*What this task involves*. For the material below, return exactly the lines starting at the line containing "15.58 Å³/atom | calculated |" and ending at the line containing "15.45 Å³/atom | calculated |", both ends included, and no others.
──────────────────────────────
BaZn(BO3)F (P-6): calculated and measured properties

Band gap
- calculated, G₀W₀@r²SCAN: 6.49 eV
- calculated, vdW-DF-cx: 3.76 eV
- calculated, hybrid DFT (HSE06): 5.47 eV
──────────────────────────────
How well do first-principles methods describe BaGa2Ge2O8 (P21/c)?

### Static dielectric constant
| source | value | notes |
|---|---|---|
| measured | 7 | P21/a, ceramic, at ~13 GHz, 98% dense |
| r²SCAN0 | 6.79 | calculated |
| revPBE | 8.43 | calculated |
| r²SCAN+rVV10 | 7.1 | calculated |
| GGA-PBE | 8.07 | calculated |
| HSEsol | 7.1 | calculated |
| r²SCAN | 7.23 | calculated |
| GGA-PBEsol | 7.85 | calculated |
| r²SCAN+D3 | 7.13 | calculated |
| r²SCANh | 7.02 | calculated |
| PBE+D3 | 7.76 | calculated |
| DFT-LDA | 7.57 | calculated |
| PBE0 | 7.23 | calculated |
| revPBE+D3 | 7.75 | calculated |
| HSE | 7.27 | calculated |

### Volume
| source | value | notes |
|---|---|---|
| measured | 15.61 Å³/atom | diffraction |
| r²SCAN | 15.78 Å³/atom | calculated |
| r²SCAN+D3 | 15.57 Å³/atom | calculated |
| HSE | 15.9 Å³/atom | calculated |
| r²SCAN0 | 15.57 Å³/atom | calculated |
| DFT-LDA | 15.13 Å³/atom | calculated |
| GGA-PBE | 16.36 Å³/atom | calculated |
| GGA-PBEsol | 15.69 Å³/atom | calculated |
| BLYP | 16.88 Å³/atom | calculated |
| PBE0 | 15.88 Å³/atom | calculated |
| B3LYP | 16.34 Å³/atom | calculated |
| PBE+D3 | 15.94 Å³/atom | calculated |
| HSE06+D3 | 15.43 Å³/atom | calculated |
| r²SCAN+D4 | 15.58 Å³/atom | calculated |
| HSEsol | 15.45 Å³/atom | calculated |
──────────────────────────────
*Reply*.
| r²SCAN+D4 | 15.58 Å³/atom | calculated |
| HSEsol | 15.45 Å³/atom | calculated |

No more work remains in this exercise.